The first strike by Hollywood writers in 20 years began Nov. 5 with picket lines set up coast to coast. The strike has already disrupted soap operas, talk shows, and, more important, the flow of advertising money into network coffers.

Jay Leno was filmed talking with strikers at NBC’s Burbank, Calif., studios shortly after he was told by network executives that his services were not needed because his show was immediately going into re-runs. A spokesman at CBS said “The Late Show with David Letterman” has also been switched into re-run mode.

Fans who showed up for the “Ellen” talk show at the NBC lot in Burbank were turned away and told that taping has been put off indefinitely. Comedy Central said “The Daily Show with Jon Stewart” and “The Colbert Report” were now in re-run mode, too.

The strike by the Writers Guild of America began after the networks, during talks on Nov. 4, refused to negotiate satisfactory methods to pay writers for material that ends up on the Internet.

At Paramount Studio’s landmark gate on Hollywood’s Melrose Avenue, 50 striking writers wore red strike T-shirts. Drivers passing by honked their horns in support.

In front of NBC studios at Rockefeller Center in New York, strikers displayed a giant, inflated rat to symbolize network executives and chanted “no contract, no shows.”

The position of the networks and the studios is that the Internet is too new a media for them to be able to structure a system of compensation for the writers. In answer, Jose Arroyo, a writer for “Late Night with Conan O’Brien,” said, “Then give us a percentage, so that if they make money, we make money.”
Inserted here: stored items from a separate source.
Simulation summary

Formula & Space group & System & Functional & Remark & Result \\
\hline
Ga$_6$P$_5$Sb & Cm & Pb substitutional on Ga (PbGa) (site 1 of 4), 1 in 18 & TM & doubtful: it includes the strain energy of another functional's geometry & substitution energy 1.66 eV \\
Mg$_3$Ag$_3$Zn$_2$(0 1 0) slab & Immm & 11.2 Å film & r2SCAN meta-GGA & - & mean distance to the nearest neighbour 2.762 Å; distance between the film's outermost nuclei 9.379 Å; shortest distance between two atoms 2.682 Å \\
K$_2$BiSbS$_2$Se$_2$ & Cm & - & TM & doubtful: it includes the strain energy of another functional's geometry & energy of formation -0.81 eV per atom \\
CuSbTe & Pnma & Mn substitutional on Cu (MnCu), 1 in 8 & rVV10+U & doubtful: the moment doesn't fit the electron count, so bands are partly filled on this k-mesh & net spin moment of the cell 4.922 μB; largest spin moment on one atom 4.608 μB \\
LiYS$_2$ & I4$_1$/amd & neutral Li antisite on the Y site (LiY), 32-atom cell & r2SCAN+D3(BJ) & doubtful: the moment doesn't fit the electron count, so bands are partly filled on this k-mesh & net spin moment of the cell 1.557 μB; largest spin moment on one atom 0.133 μB \\
Sr$_2$SiO$_4$ (strontium orthosilicate) & Fddd & - & MACE-MPA-0 (machine-learned potential) & - & volume 15.7 Å³ per atom \\
Ti2V2C3N & R-3m & - & r2SCAN meta-GGA & - & density of states within about 0.4 eV of the Fermi level 0.433 states/eV per atom \\
ZrV$_2$Te$_6$ & C2/m & two-dimensional (2D) nanosheet, 2 layers & r2SCAN+D3(BJ) & - & cleavage energy 0.41 J/m² \\
ordered TiTa$_{2.5}$Nb$_{0.5}$ & I4/mmm & neutral Ta monovacancy (VTa) (next to 8 Ta), 32-atom cell & r2SCAN+SOC & - & density of states within about 0.4 eV of the Fermi level 1.354 states/eV per atom \\
Cr$_2$Ga$_2$Se$_5$S & Cm & - & rev-vdW-DF2 & - & volume 21.8 Å³ per atom \\
AgZnGa & P3m1 & Al substitutional on Ga (AlGa), 1 in 9 & HSE06 hybrid DFT & doubtful & density of states within about 0.4 eV of the Fermi level 0.311 states/eV per atom \\
Cs$_3$InBr$_4$ & I4/mmm & - & DFT (PBEsol) & - & hole mass (harmonic mean over directions) 0.605 m_e; shear modulus (Hill average) 5.71 GPa; Young's modulus (Hill average) 15.09 GPa; elastic constant C11 32.95 GPa; elastic constant C12 4.36 GPa; elastic constant C13 5.03 GPa \\
In$_2$Ga$_2$S$_5$Se(1 0 0) slab & C2 & 4.6 Å film & HSE06 hybrid DFT & - & ionization potential 6.56 eV \\
RbUO3 & Pm-3m & K substituting for Rb, 1 in 7 & HSE06 hybrid DFT & - & computed gap between filled and empty levels 3.401 eV; net spin moment of the cell 7 μB; largest spin moment on one atom 0.878 μB \\
FeCo$_2$Ni(11$\bar{2}$0) slab & R3m & 7.4 Å film & EAM (force field) & - & surface energy 2.09 J/m² \\
Nb4V2C3 & P31m & - & DFT (PBEsol) & - & lowest optical phonon at the zone centre (negative if imaginary) 166.5 cm⁻¹ \\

The writers are part of an extremely volatile industry. Without meaningful job security, they depend on residual payments, which payment for any of their material used on the Internet would be, to handle many of their financial needs. Diana Son, a writer for “Law and Order: Criminal Intent,” has three children. She told The Associated Press that getting residuals was the only way she could take time off after giving birth.

Talks began in July and continued after the contract expired Oct. 31. Negotiators met Nov. 4 for 11 hours before East Coast members of the writers union announced that the strike had begun for their 4,000 members. The union even withdrew a proposal to increase the share writers get from the sale of DVDs. The proposal had been a stumbling block for producers.

The producers are resisting the writers’ insistence on pay for parts of their work used on the Internet and, in an attack on the union, the Alliance of Motion Picture Industries said, “Writers are not willing to compromise on major issues.”

In Los Angeles, writers are picketing 14 studio locations in four-hour shifts from 9 a.m. until 5 p.m. each day until a new contract is agreed upon.

The powerful Hollywood Teamsters local is leaving the issue of honoring picket lines up to individual drivers. If the drivers honor the lines, the studios will suffer much more severe economic damage and therefore more pressure to settle. Local 399, which represents truck drivers, also represents casting directors and location managers. As a union, therefore, it has legal obligations to honor contracts with producers.

The Teamsters have said publicly, however, that the clause does not apply to individuals, who are protected by federal law from employer retribution if they decide to honor picket lines.

This battle has big implications for the entertainment industry. Whatever gains are won by the writers will be demanded also by actors and directors, whose contracts expire next June.